Pablo Neruda was the pen name of the poet, diplomat and one-term Communist Senator Ricardo Reyes Basoalto, for whom a warrant was issued after Neruda denounced then-President Videla in a 1948 speech on the Senate floor. Neruda went “underground” for a little over a year, was hidden by a succession of friends and ultimately smuggled out of the country over the Andes’ Lipela Pass in 1949. The film is set during this period of Neruda’s life. Gael García Bernal, now more mature than in his breakout film “Y Tu Mama Tambíen” but no less charismatic, plays the dapper detective Peluchonneau in pursuit of Neruda (Luis Gnecco).

The film’s dark political context, set during the early rise of Chilean fascism (Pinochet is a rising military star, whose cameo appearance alludes to his brutality within the desert prison camps) is leavened with Neruda’s playfulness as he leaves copies of his books with handwritten notes on his trail for his pursuers. The singleminded Oscar Peluchonneau pursues Neruda relentlessly, but is thwarted at key turns which provide comic relief, such as Neruda’s visit to a brothel disguised as a priest. An additional undercurrent contrasts the luxury lifestyle afforded Neruda and his aristocratic Argentine wife with the austerity of their communist comrades, especially highlighted in the opening scene featuring a bacchanal hosted by the Nerudas in extravagant costumes reminiscent of late Roman decadence, accompanied by Neruda’s reciting of love poetry in the poetic voice which won Neruda so many fans.

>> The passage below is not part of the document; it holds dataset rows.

First-principles data

| compound | symmetry | case | theory | remark | result | measured |
|---|---|---|---|---|---|---|
| GaAl3AsSb3 | P3m1 | +1% biaxial strain in the (10-10) plane | PBEsol | - | strain energy 1.852 meV/atom; average in-plane stress (σ_xx + σ_yy)/2 (tensile > 0) 1.099 GPa | - |
| C4H6N2S2Sn | Pmmn | at 1 GPa | HSE06+D3 | - | CBM effective mass 0.97 m0 | - |
| hafnium titanium oxide (Hf3TiO8) | I-42m | - | HSE06 | - | calculated energy band gap 5.24 eV | - |
| C13H6Se12 | P-1 | - | TM | - | CBM effective mass 1.96 m0 | - |
| PuGa3 | Pm-3m | - | LDA | doubtful: the result may have an error that comes from the set-up or the analysis | largest on-site spin moment 4.736 Bohr magnetons | - |
| rubidium manganese chloride (Rb2MnCl6) | Fm-3m | spins parallel | HSE06+SOC | - | largest on-site spin moment 3.243 Bohr magnetons; max. abs. orbital moment on a single atom 0.003 Bohr magnetons | - |
| strontium selenide (Sr4Se3) | R-3m | - | BEEF-vdW | - | calculated energy band gap 0.00 eV | - |
| ReMoPAs3 | Cm | - | HISS | - | calculated energy band gap 0.00 eV | - |
| TaW7 intermetallic | P4/mmm | +2% biaxial strain in the (100) plane | LDA | - | DOS within ~0.2 eV of E_F 0.389 states/eV per atom; strain energy 20.14 meV/atom; average in-plane stress (σ_xx + σ_yy)/2 (tensile > 0) 9.988 GPa | - |
| tantalum phosphide (TaP) | P-62m | - | AM05 | - | calculated energy band gap 0.00 eV | TaP (I41md): band gap 0 eV (metallic, no gap) |
| MgLaYAl | P-43m | - | vdW-DF2 | - | K_0 43 GPa | - |
| Ir4Pt6Ni2CuAu3 | P1 | on the lattice of Co4Pt6Ni2CuAu3 | HSE06 | - | calculated energy band gap 0.00 eV | - |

r2SCANh run on CsCuS6 (P-1) finished: volume = 26.2 Å³/atom; vs expt.: volume 25.24 Å³/atom (diffraction)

[PBE] ordered W0.5Mo0.5Si2 (P4/mmm), (110) face, 6.8 Å slab: mean nearest-neighbour (NN) spacing = 2.558 Å, separation of the film's two opposite outermost atomic planes = 4.657 Å, smallest interatomic separation = 2.523 Å
[mBJ] Ba3SrTaNbO9 (P3m1) (remark: doubtful): direction-averaged hole mass m_h (harmonic mean) = 2.362 m₀
[MACE-MPA-0+D3(BJ) (machine-learned potential)] YLu3O6 (R3): formation energy = -3.88 eV per atom
[PBE] sodium niobate (R3c), F dopant on an O site, 1/18 substitution: ΔE_sub = -0.64 eV
[HSE06@PBE] ZrSn2S6 (C2/m), sheet, 2 ML: calculated E_gap = 1.81 eV
[PBE+D3(BJ)] 3R-MoSSe, sheet, 4 ML: energy of cleavage = 0.64 J m-2
[PBE] YLuSe2F2 (R-3m): a-axis lattice constant = 4.037 Å, c lattice constant = 26.74 Å
[optB86b-vdW] Zr2GaBiTe2 (P-4m2) (remark: doubtful): N(E) within ~0.4 eV of E_F = 0.277 states/eV per atom
[PET-MAD-S 1.6 (machine-learned potential)] PbCdTe2 (R-3m): Voigt–Reuss–Hill shear modulus = 17.73 GPa, E_VRH = 46.83 GPa, C11 = 65.40 GPa, C12 = 33.65 GPa, C13 = 32.37 GPa, C33 = 63.36 GPa
[PBE] RuNiSi2 (Pmn21), (010) face, 16.4 Å slab: surface formation energy = 2.66 J m-2
[HSE06@PBE] KNa2AuO2 (Pnnm), neutral vacancy on the O sublattice, supercell size: 24 atoms: calculated largest energy gap near the Fermi level = 2.322 eV, calculated highest occupied to lowest unoccupied eigenvalue gap = 2.322 eV
[r2SCAN+rVV10] TaWMo2Si8 (Pmmm), neutral interstitial O, 24-atom supercell, referenced to the pure elements (remark: doubtful: it includes the strain energy of another functional's geometry): E_form = 0.44 eV
[SevenNet-l3i5 (machine-learned potential)] FeCoNi (P2/m): bulk modulus B = 159 GPa; vs observed: FeCoNi (alloy, Fm-3m): bulk modulus = 177 GPa (from single-crystal sound velocities)
[r2SCAN+rVV10] ordered In0.6Al0.2Ga0.2P (Cm): V/N = 23.2 A^3/atom
[PET-OMAD-S (machine-learned potential)] ordered Ta0.25Nb0.75 (Fm-3m): Voigt–Reuss–Hill shear modulus = 20.84 GPa, E_VRH = 59.81 GPa, highest Γ-point phonon frequency of the simulation cell = 206.1 cm^-1, alloy formation energy referenced to the Im-3m phases of tantalum and niobium = 4.155 meV atom⁻¹
[LDA] Ta2CN (Pmma), O dopant on a N site, 1/8 substitution: N(E) within ~0.4 eV of E_F = 0.407 states/eV per atom
[LDA (VWN)] MnCoPd6 (P4/mmm): magnetization M = 0.92 μ_B/atom
[r²SCAN] ZrSSe, sheet: conduction band minimum below the vacuum level = 5.27 eV
[r2SCAN+D3(BJ)-ATM] Ce2ZrS6 (P-3m1), neutral Ce on the Zr site, 36-atom supercell, referenced to the pure elements (remark: doubtful: it includes the strain energy of another functional's geometry): E_form = -0.94 eV
[SCAN] ordered GaTe0.5S0.5 (R3m), sheet, 2 ML (remark: doubtful): conduction band minimum below the vacuum level = 5.03 eV
[PBEsol] scandium niobate (Cmmm): a-axis lattice constant = 6.647 Å, unit cell dimension b = 6.834 Å, c lattice constant = 3.110 Å, density ρ = 4.745 g/cm³, mean nearest-neighbour (NN) spacing = 1.992 Å, average bond length from Nb to its 6 closest atoms = 1.992 Å
[HSE06] PbSnSe2 (R-3m), (11-20) face, 17.3 Å slab: ionisation energy = 4.66 eV
[PBEsol] epsilon-AuSn2, (001) face, 17.7 Å slab: surface formation energy = 0.65 J m-2
[LDA] PbGe (F-43m), Al substituting for Pb, 6.25% Al: N(E) within ~0.4 eV of E_F = 0.137 states/eV per atom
Compound  Space group  Case  Functional  Result  experimental value
ScTiTaO<sub>6</sub>  P4<sub>2</sub>nm  -  MACE-MPA-0+D3(BJ) (machine-learned potential)  lowest zone-center optical phonon frequency (negative if imaginary) 38.91 1/cm  -
CdAlS2Cl  P2/m  -  r²SCAN  mean Al-site bond distance (CN = 4) 2.308 Å  -
Ba<sub>2</sub>ZrPbO<sub>6</sub>  P4/mmm  at the lattice parameters of Ba<sub>2</sub>TiPbO<sub>6</sub>  PW91  calculated minimum direct band gap 1.295 eV  -
ZrRuN2  R-3m  -  BLYP  lowest zone-center optical phonon frequency (negative if imaginary) -56.10 1/cm  -
L12 LuAl<sub>3</sub>  -  at the lattice parameters of LuGa<sub>3</sub>  r²SCAN  K<sub>0</sub> 87 GPa  -
Ge2SSe3  P3m1  -  PBE+D3(BJ)  density of states within about 0.2 eV of the Fermi energy 0.216 states/eV per atom  -
MgZn3Te4  I-42m  +1.6% uniaxial strain along [110]  PBE+D3(BJ)  calculated minimum direct band gap 1.459 eV  unstrained MgZn3Te4 (alloy, F-43m): band gap = 2.4 eV (UV-vis-NIR transmittance)
Co<sub>5</sub>Pd<sub>3</sub>  Pm  -  GGA-PBEsol  unit-cell parameter a 4.502 Å; length of lattice vector b 2.601 Å; length of lattice vector c 8.300 Å; crystal density 10.49 g/cc; ⟨d<sub>NN</sub>⟩ 2.464 Å; angle β between the conventional lattice vectors a and c 90.25 degrees  -
TaNbN2  Cm  -  MACE-MPA-0 (machine-learned potential)  V/N 12.7 Å3/atom  -
Sn<sub>2</sub>GeTe<sub>3</sub>  P-3m1  -  GGA-PBE  unit-cell parameter a 4.424 Å; length of lattice vector c 10.86 Å; crystal density 6.250 g/cc; ⟨d<sub>NN</sub>⟩ 3.108 Å  -
rubidium scandium tantalum oxide RbScTa2O6  I-42m  -  GGA-PBE  V/N 12.6 Å3/atom  -
rock-salt TaC  Fm-3m  -  r²SCAN  density of states within about 0.2 eV of the Fermi energy 0.309 states/eV per atom; ⟨v<sub>F</sub>⟩ 9.842 10⁵ m/s  -
CuHfN<sub>2</sub>  P3m1  -4.5% axial strain in the [0001] direction  GGA-PBE  strain averaged over the two transverse directions 1.149 %  -
Sn5GeSi4  Imm2  -  LDA  unit-cell parameter a 4.221 Å; length of lattice vector b 20.98 Å; length of lattice vector c 5.959 Å; crystal density 4.899 g/cc; ⟨d<sub>NN</sub>⟩ 2.520 Å  -
Fe2CoNi  Pmmm  +3% biaxial strain in the (100) plane  MACE-MPA-0 (machine-learned potential)  strain energy 17.31 meV atom⁻¹; ⟨σ<sub>∥</sub>⟩ (tension positive) 8.147 GPa  -
Ga<sub>2</sub>Al<sub>3</sub>Sb<sub>5</sub>  C2  -  PET-OMat-S (machine-learned potential)  V/N 30.2 Å3/atom  -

More than a political thriller, the film strays into the magical realism associated with some of Neruda’s real-life biggest fans such as García Márquez. For readers familiar with the oeuvre of Latin American fabulistes such as Argentinian Julío Cortazar, the mystical lyricism of the detective’s demise will seem quite natural. The film’s final Parisian scenes provide a Bacchanialian bookend to its beginning.